Exercise details:
Using the draw_comparison documentation, answer the following:
(a) What is the default value of separate_pairs?
(b) Which file is the source code said to be in?
(c) What return type is shown for quick_summary()?

Extract provided:
Draw side-by-side comparison of group pairs.

PARAMETER DESCRIPTION
group_pairs

List of (group1, group2) tuples

TYPE: List[Tuple[str, str]]

separate_pairs

If True, groups are arranged in pairs (g1, g2, g1, g2, ...) If False, duplicates are removed

TYPE: bool DEFAULT: False

**kwargs

Additional draw arguments

DEFAULT: {}

Source code in aboba/experiment/aboba_experiment.py
def draw_comparison(
    self,
    group_pairs: List[Tuple[str, str]],
    separate_pairs: bool = False,
    **kwargs
) -> Tuple[Optional[Figure], Any]:
    """
    Draw side-by-side comparison of group pairs.

    Args:
        group_pairs: List of (group1, group2) tuples
        separate_pairs: If True, groups are arranged in pairs (g1, g2, g1, g2, ...)
                    If False, duplicates are removed
        **kwargs: Additional draw arguments
    """
    if separate_pairs:
        # Показать все группы включая дубликаты (пары рядом)
        all_groups = []
        for g1, g2 in group_pairs:
            all_groups.extend([g1, g2])
    else:
        # Убрать дубликаты, сохранив порядок первого появления
        all_groups = []
        seen = set()
        for g1, g2 in group_pairs:
            for g in [g1, g2]:
                if g not in seen:
                    all_groups.append(g)
                    seen.add(g)

    return self.draw(groups=all_groups, **kwargs)

quick_summary

quick_summary() -> pd.DataFrame

Get DataFrame with summary statistics for all groups.

Extracted entries:

DFT results

transition-state theory on ωB97M-V//PBE0-D3(BJ) gives the gas-phase reaction Nb(OMe)5 → NbH(OMe)4 + HCHO (remark: not checked against measurements; the saddle lies below the separated products) a common logarithm of the unimolecular rate coefficient in the high-pressure limit (s⁻¹), 200 °C of -8.0, a common logarithm of the unimolecular rate coefficient in the high-pressure limit (s⁻¹), 300 °C of -4.2 and a common logarithm of the unimolecular rate coefficient in the high-pressure limit (s⁻¹), 400 °C of -1.6.
r²SCAN gives nitrogen-vacancy-assisted migration of nitrogen-site nickel in TiAlN$_2$ (I4$_1$/amd) (an ordered alloy) (remark: not checked against measurements; activation energies built on it missed their lab check) a migration barrier in all three dimensions of 3.69 eV and a maximum saddle-point energy of the dopant-moving jumps, with the lowest dopant–vacancy pair as zero of 1.36 eV.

Pt6Pd2Hf (space group P-31m) by r²SCAN → volumetric mass density 18.53 g/cm^3, decomposition energy (negative if stable) 31 meV/atom, atomisation energy per atom 5.92 eV per atom, electronic density of states at the Fermi level N(E_F) 0.96 per eV per atom
Zn3Ni2Ce (space group P6/mmm) by r²SCAN → volumetric mass density 8.05 g/cm^3, decomposition energy (negative if stable) -12 meV/atom, atomisation energy per atom 3.31 eV per atom, electronic density of states at the Fermi level N(E_F) 0.83 per eV per atom
LiAlC (space group F-43m) by r²SCAN → volumetric mass density 2.60 g/cm^3, decomposition energy (negative if stable) 30 meV/atom, atomisation energy per atom 4.46 eV per atom
ZnRh2Ge (space group Fm-3m) by r²SCAN → volumetric mass density 10.59 g/cm^3, decomposition energy (negative if stable) 49 meV/atom, atomisation energy per atom 4.56 eV per atom, electronic density of states at the Fermi level N(E_F) 0.35 per eV per atom
Sn2Os8Ti3Hf3 (space group Pm-3m) by r2SCAN+rVV10 → volumetric mass density 15.93 g/cm^3, decomposition energy (negative if stable) 64 meV/atom, atomisation energy per atom 7.43 eV per atom, electronic density of states at the Fermi level N(E_F) 0.07 per eV per atom
PdNbAs8 (space group P-31c) by r2SCAN+rVV10 → volumetric mass density 6.94 g/cm^3, decomposition energy (negative if stable) 57 meV/atom, atomisation energy per atom 3.81 eV per atom, electronic density of states at the Fermi level N(E_F) 0.27 per eV per atom
Tl3Zr2Hf2B3 (space group P3m1) by r²SCAN → volumetric mass density 11.05 g/cm^3, atomisation energy per atom 5.38 eV per atom, electronic density of states at the Fermi level N(E_F) 0.278 per eV per atom
Pt4Si7 (space group R-3m) by r²SCAN → volumetric mass density 9.24 g/cm^3, decomposition energy (negative if stable) 27 meV/atom, atomisation energy per atom 5.51 eV per atom, electronic density of states at the Fermi level N(E_F) 0.21 per eV per atom
CoFe4GeAs3 (space group Cm) by r²SCAN → volumetric mass density 6.99 g/cm^3, atomisation energy per atom 3.98 eV per atom, electronic density of states at the Fermi level N(E_F) 0.332 per eV per atom
Hg5K16Te8 (space group P4/mmm) by r2SCAN+rVV10 → volumetric mass density 4.02 g/cm^3, decomposition energy (negative if stable) 29 meV/atom, atomisation energy per atom 2.29 eV per atom
Al2ZrGe (space group Pmma) by r²SCAN → volumetric mass density 5.11 g/cm^3, decomposition energy (negative if stable) 120 meV/atom, atomisation energy per atom 4.58 eV per atom, electronic density of states at the Fermi level N(E_F) 0.34 per eV per atom
Al2MoWLiB2 (space group Cmcm) by r²SCAN → volumetric mass density 7.13 g/cm^3, decomposition energy (negative if stable) 46 meV/atom, atomisation energy per atom 5.29 eV per atom, electronic density of states at the Fermi level N(E_F) 0.32 per eV per atom
Ni4YGe (space group P6222) by r²SCAN → volumetric mass density 7.99 g/cm^3, decomposition energy (negative if stable) 22 meV/atom, atomisation energy per atom 4.89 eV per atom, electronic density of states at the Fermi level N(E_F) 0.82 per eV per atom
SnIn2HgP4 (space group I-4) by PBEsol → volumetric mass density 5.54 g/cm^3, decomposition energy (negative if stable) 36 meV/atom, electronic density of states at the Fermi level N(E_F) 0.00 per eV per atom
OsSeS (space group Pca21) by r²SCAN → volumetric mass density 10.20 g/cm^3, decomposition energy (negative if stable) 20 meV/atom, atomisation energy per atom 4.87 eV per atom
Ge6Si6PS26 (space group P1) by r2SCANh → volumetric mass density 2.70 g/cm^3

crystal, symmetry, method, remark, ordinary weak-field Hall coefficient at 295 K (negative if electron-like) (field along a) [×10⁻¹⁰ m³/C], ordinary weak-field Hall coefficient at 295 K (negative if electron-like) (field along c) [×10⁻¹⁰ m³/C], ordinary weak-field Hall coefficient at 295 K (negative if electron-like) (averaged over directions) [×10⁻¹⁰ m³/C], phonon-limited Hall mobility at 295 K (from the means over directions) [cm²/(V s)]
L10 TiGa, P4/mmm, RPBE + Boltzmann transport with electron-phonon scattering, the same calculation in r2SCAN missed its lab check on Hall coefficients for a constant mean free path, -0.790, -0.627, -0.736, 4.3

Computed values

Task: estimate the HSE06 result for oxygen vacancy (V_O) in amorphous indium gallium oxide with In:Ga = 2:1 (180-atom sample no. 6, Fermi level at the conduction band minimum, against ½O2) (remark: a learned potential made the glass; not checked against measurements; corrected for the glass's own relaxation).
Answer: formation energy at the most stable site (charge +2) 1.40 eV

Task: estimate the HISS result for O-vacancy defect in low-density a-InGaZnO₄ (5.53 g cm⁻³) (168-atom sample no. 5, Fermi level at the conduction band minimum, against ½O2) (remark: a learned potential made the glass; not checked against measurements).
Answer: formation energy at the most stable site (charge 0) 3.01 eV

Task: estimate the HSE06 result for an O vacancy in amorphous In-Ga-Zn oxide (In:Ga:Zn = 1:3:6) (154-atom sample no. 4, Fermi level at the conduction band minimum, against ½O2) (remark: a learned potential made the glass; not checked against measurements; corrected for the glass's own relaxation).
Answer: formation energy at the most stable site (charge +2) 2.78 eV

Q: What does DD-PBE0 give for H interstitial in 2:2:1 (In:Ga:Zn) amorphous In-Ga-Zn oxide (168-atom sample no. 4, Fermi level at the conduction band minimum, against ½H2) (remark: a learned potential made the glass; not checked against measurements)?
A: The formation energy at the most stable site (charge +1) is -0.40 eV and the formation energy at the most stable site (charge -1, counting only the hydride at -1) is 0.03 eV.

Computed values

Crystal	Symmetry	Method	Result
scandium titanium tin nitride (Sc2TiSnN)	No. 123	r2SCAN	imaginary part of the interband dielectric function at 0.5 eV 54; imaginary part of the interband dielectric function at 0.75 eV 33; imaginary part of the interband dielectric function at 1 eV 25; imaginary part of the interband dielectric function at 1.25 eV 23; imaginary part of the interband dielectric function at 1.5 eV 19; imaginary part of the interband dielectric function at 2 eV 13
Pt-In-Ga compound PtInGa3	No. 11	r2SCAN	imaginary part of the interband dielectric function at 3 eV 15; imaginary part of the interband dielectric function at 5 eV 5.8
Y-Pt-Zn compound Y6Pt2Zn	No. 71	r2SCAN	imaginary part of the interband dielectric function at 3 eV 8.4; imaginary part of the interband dielectric function at 5 eV 7.2
Pd-Cu-Ag compound Pd2CuAg	No. 123	r2SCAN	imaginary part of the interband dielectric function at 0.5 eV 19; imaginary part of the interband dielectric function at 0.75 eV 21; imaginary part of the interband dielectric function at 1 eV 22; imaginary part of the interband dielectric function at 1.25 eV 21; imaginary part of the interband dielectric function at 1.5 eV 21; imaginary part of the interband dielectric function at 2 eV 14
ScTi3	Pmmn	r2SCAN	imaginary part of the interband dielectric function at 3 eV 15; imaginary part of the interband dielectric function at 5 eV 5.8
LuFeC2	Amm2	r2SCAN	imaginary part of the interband dielectric function at 3 eV 11; imaginary part of the interband dielectric function at 5 eV 6.4
Y2Ru3Rh	R-3m	r2SCAN	imaginary part of the interband dielectric function at 0.5 eV 82; imaginary part of the interband dielectric function at 0.75 eV 60; imaginary part of the interband dielectric function at 1 eV 53; imaginary part of the interband dielectric function at 1.25 eV 54; imaginary part of the interband dielectric function at 1.5 eV 61; imaginary part of the interband dielectric function at 2 eV 34
Y-Sc-Cu compound YScCu	No. 62	r2SCAN	imaginary part of the interband dielectric function at 3 eV 9.3; imaginary part of the interband dielectric function at 5 eV 6.3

PBEsol predicts that P on Si's site in TiSi2 [Cmcm] (the 4c Si site whose nearest neighbor is Si at 2.51 Å) (remark: not checked against measurements) has a formation energy relative to the most stable P site in the extreme Ti-rich limit, where a native defect has zero formation energy of 0.17 eV, a formation energy relative to the most stable P site in the extreme Si-rich limit, where a native defect has zero formation energy of 0.17 eV and a formation energy relative to the most stable P site, at the midpoint of the chemical potential range of 0.17 eV.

First-principles data

At the r2SCAN meta-GGA level, Zr2NiAs2 [#194] shows a density of states at the Fermi energy of 0.16 per eV per atom. At the r2SCAN meta-GGA level, Zr2Cu4Zn5 [#69] shows a density of states at the Fermi energy of 0.27 per eV per atom. According to r2SCAN meta-GGA, Ta4ZnGe [#124] has a density of states at the Fermi energy of 0.53 per eV per atom. At the r2SCAN meta-GGA level, Li2SrZn2Ge2 [#166] shows a density of states at the Fermi energy of 0.20 per eV per atom. At the r2SCAN meta-GGA level, Mg2Ni2H5 [P4/mmm] shows a density of states at the Fermi energy of 0.13 per eV per atom. At the r2SCAN meta-GGA level, YHf3Al8 [#160] shows a density of states at the Fermi energy of 0.36 per eV per atom. According to r2SCAN meta-GGA, Pd5B [#14] has a density of states at the Fermi energy of 0.31 per eV per atom. At the r2SCAN meta-GGA level, HfPt5As [P4/mmm] shows a density of states at the Fermi energy of 0.36 per eV per atom.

Expected answer:
(a) False
(b) aboba/experiment/aboba_experiment.py
(c) pd.DataFrame